(INSTRUCTIONS FOR THE TASK): Using the records below, please work out how many lines contain "optical"; answer with the number alone.

(THE RECORDS):
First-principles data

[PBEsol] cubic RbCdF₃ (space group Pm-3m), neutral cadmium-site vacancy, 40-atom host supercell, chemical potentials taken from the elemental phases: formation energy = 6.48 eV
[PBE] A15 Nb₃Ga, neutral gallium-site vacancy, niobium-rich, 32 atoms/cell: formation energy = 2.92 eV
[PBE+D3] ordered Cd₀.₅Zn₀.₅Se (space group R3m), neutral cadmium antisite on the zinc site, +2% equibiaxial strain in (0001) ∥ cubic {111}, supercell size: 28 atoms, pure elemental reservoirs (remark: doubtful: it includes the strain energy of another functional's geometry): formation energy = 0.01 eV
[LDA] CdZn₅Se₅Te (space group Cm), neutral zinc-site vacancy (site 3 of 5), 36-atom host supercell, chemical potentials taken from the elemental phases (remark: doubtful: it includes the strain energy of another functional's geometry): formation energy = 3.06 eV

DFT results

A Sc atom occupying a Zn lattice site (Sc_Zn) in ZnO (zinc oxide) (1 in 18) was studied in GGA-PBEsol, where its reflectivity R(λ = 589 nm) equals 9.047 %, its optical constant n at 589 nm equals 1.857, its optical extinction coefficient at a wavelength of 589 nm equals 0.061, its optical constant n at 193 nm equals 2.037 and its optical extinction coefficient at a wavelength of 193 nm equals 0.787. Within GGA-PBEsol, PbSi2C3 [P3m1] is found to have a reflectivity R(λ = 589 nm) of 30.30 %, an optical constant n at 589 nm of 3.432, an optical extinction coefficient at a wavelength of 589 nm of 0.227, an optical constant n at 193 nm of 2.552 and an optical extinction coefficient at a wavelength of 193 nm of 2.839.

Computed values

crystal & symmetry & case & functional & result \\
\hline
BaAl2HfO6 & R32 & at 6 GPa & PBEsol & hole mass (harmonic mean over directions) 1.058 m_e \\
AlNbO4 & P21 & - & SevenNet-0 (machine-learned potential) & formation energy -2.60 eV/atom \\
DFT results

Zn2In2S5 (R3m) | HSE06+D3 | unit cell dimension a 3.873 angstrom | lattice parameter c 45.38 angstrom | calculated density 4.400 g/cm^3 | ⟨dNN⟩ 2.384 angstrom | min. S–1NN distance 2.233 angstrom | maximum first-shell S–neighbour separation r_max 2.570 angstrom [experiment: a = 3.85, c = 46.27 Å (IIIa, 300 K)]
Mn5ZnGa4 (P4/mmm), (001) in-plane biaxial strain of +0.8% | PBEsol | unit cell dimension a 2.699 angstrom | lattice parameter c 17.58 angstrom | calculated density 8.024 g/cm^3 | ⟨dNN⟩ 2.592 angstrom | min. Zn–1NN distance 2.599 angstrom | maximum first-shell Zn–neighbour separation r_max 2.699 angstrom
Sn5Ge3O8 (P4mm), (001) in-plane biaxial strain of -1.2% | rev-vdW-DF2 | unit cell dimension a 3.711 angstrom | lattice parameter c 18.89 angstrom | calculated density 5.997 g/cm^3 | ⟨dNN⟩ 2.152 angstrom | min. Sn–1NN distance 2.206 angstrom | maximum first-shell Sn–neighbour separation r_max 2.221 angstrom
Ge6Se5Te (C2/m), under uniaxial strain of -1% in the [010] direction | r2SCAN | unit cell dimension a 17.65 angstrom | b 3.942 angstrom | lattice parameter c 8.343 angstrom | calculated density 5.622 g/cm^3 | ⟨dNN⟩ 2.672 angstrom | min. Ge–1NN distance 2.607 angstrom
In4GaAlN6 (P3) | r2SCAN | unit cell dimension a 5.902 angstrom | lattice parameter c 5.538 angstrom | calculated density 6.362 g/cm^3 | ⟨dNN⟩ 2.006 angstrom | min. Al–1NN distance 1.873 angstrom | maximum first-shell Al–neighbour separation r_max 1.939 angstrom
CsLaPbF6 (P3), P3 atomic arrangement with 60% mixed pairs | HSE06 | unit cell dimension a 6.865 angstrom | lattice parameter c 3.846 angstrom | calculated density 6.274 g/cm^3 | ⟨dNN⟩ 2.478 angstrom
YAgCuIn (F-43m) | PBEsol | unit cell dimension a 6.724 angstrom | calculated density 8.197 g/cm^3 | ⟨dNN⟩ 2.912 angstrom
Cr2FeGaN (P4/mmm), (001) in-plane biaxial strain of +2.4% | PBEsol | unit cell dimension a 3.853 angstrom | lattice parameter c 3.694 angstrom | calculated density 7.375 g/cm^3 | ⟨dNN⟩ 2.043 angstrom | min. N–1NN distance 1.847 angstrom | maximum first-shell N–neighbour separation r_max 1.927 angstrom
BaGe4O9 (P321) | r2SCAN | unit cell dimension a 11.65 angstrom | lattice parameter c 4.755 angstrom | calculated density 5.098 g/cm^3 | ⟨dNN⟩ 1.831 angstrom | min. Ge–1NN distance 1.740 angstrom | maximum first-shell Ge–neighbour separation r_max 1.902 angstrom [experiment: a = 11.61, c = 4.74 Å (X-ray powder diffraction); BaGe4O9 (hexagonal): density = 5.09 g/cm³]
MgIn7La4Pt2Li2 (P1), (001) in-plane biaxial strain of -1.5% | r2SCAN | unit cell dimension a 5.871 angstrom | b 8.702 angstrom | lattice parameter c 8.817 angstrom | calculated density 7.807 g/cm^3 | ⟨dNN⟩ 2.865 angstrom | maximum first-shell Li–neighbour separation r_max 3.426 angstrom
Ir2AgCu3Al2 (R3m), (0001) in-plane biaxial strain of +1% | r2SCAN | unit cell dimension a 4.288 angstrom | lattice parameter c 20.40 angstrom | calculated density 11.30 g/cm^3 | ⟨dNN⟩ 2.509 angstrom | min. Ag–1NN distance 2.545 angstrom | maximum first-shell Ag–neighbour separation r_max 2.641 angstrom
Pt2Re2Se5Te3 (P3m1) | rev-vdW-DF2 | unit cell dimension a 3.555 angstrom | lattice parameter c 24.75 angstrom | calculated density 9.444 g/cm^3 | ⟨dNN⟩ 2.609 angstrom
--
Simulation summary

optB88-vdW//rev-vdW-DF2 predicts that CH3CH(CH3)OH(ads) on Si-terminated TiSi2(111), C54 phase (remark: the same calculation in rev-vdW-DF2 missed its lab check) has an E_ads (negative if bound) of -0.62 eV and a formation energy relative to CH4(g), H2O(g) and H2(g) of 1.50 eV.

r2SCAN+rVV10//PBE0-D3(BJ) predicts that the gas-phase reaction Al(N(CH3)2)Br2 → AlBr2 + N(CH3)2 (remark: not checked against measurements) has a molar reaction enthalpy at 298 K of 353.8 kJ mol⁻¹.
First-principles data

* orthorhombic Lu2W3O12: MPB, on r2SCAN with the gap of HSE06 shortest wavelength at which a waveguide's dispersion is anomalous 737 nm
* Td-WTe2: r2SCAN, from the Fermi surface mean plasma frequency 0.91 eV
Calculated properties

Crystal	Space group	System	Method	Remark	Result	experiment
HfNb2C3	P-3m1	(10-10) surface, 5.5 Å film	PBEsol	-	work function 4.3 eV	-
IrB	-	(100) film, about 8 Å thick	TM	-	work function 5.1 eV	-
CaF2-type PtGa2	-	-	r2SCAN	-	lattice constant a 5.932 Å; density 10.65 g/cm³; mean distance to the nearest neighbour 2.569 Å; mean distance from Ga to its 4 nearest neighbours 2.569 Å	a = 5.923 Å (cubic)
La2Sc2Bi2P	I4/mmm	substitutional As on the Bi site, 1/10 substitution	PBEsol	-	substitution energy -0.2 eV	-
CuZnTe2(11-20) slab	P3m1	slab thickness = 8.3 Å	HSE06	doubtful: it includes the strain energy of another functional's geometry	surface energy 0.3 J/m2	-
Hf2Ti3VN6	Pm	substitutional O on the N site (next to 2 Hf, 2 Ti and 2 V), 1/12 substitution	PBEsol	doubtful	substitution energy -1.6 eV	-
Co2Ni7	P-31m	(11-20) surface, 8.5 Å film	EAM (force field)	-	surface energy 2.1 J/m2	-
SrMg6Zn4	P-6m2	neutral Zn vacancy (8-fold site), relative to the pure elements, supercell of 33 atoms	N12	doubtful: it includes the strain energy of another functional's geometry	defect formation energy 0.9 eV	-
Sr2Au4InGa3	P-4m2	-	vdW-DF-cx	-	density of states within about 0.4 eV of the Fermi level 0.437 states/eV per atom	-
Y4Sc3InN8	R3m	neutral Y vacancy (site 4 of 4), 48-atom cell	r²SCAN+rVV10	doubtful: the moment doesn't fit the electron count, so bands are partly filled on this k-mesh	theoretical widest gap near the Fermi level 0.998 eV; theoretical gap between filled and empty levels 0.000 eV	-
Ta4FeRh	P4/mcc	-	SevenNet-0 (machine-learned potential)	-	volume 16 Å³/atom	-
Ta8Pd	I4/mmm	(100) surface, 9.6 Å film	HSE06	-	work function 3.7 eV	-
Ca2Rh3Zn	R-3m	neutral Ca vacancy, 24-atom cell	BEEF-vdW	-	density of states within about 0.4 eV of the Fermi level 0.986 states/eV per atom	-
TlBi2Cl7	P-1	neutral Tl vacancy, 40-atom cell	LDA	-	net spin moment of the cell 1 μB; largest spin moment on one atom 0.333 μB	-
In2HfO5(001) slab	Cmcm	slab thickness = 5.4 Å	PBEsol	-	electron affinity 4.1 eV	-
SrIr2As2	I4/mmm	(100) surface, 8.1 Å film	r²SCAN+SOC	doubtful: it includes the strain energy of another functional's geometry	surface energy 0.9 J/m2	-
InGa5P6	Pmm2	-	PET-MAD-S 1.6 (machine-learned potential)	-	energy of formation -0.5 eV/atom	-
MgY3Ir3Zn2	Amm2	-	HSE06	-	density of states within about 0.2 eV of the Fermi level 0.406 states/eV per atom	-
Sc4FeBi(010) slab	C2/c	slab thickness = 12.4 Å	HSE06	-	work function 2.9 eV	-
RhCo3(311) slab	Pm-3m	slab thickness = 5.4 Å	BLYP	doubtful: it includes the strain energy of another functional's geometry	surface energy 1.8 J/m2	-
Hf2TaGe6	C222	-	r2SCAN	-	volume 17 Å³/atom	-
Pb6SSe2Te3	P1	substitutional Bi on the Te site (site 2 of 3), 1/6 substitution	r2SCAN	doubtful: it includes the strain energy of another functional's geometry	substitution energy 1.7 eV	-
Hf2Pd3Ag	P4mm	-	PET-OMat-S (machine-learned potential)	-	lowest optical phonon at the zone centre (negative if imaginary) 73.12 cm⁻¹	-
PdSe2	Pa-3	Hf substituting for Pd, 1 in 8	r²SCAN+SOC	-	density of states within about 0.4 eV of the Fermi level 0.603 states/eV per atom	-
* * *
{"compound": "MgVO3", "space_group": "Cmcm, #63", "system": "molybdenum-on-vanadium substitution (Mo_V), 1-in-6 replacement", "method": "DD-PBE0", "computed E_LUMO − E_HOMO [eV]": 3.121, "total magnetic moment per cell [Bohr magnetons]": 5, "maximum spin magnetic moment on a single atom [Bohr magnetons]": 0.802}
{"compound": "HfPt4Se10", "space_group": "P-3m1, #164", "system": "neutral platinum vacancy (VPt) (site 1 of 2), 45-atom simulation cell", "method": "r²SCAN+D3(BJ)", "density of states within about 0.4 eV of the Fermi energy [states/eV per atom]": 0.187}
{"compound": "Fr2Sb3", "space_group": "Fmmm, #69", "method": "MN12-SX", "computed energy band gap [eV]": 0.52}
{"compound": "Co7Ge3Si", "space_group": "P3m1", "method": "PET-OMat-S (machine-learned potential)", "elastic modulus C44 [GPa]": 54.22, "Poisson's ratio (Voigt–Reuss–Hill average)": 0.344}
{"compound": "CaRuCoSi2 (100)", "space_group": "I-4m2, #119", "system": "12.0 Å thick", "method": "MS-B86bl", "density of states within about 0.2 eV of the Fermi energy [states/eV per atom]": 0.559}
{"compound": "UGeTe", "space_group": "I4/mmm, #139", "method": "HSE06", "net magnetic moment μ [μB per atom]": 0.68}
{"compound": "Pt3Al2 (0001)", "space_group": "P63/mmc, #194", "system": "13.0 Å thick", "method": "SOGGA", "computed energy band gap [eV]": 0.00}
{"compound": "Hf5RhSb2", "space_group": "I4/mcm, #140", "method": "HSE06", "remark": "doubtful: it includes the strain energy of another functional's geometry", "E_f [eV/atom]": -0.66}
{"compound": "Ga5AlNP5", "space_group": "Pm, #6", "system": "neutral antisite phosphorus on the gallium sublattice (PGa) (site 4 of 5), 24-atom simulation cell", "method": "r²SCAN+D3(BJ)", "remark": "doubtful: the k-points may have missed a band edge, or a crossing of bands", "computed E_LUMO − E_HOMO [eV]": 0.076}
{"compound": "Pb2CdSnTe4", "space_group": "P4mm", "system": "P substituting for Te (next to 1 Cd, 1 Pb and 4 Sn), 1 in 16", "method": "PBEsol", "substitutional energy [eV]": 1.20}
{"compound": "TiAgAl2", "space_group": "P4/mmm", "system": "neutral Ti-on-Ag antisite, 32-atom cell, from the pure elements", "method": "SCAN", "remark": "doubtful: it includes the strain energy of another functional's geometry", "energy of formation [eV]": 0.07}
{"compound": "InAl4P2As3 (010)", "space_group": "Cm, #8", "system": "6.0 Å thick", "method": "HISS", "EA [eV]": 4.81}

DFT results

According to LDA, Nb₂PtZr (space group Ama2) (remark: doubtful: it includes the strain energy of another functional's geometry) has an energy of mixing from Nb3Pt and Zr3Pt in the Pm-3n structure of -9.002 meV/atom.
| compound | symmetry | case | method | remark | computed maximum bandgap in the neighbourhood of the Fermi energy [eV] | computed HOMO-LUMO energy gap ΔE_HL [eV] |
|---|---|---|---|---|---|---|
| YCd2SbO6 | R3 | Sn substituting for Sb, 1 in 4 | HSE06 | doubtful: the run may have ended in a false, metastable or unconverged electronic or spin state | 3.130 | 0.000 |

(RESULT): 2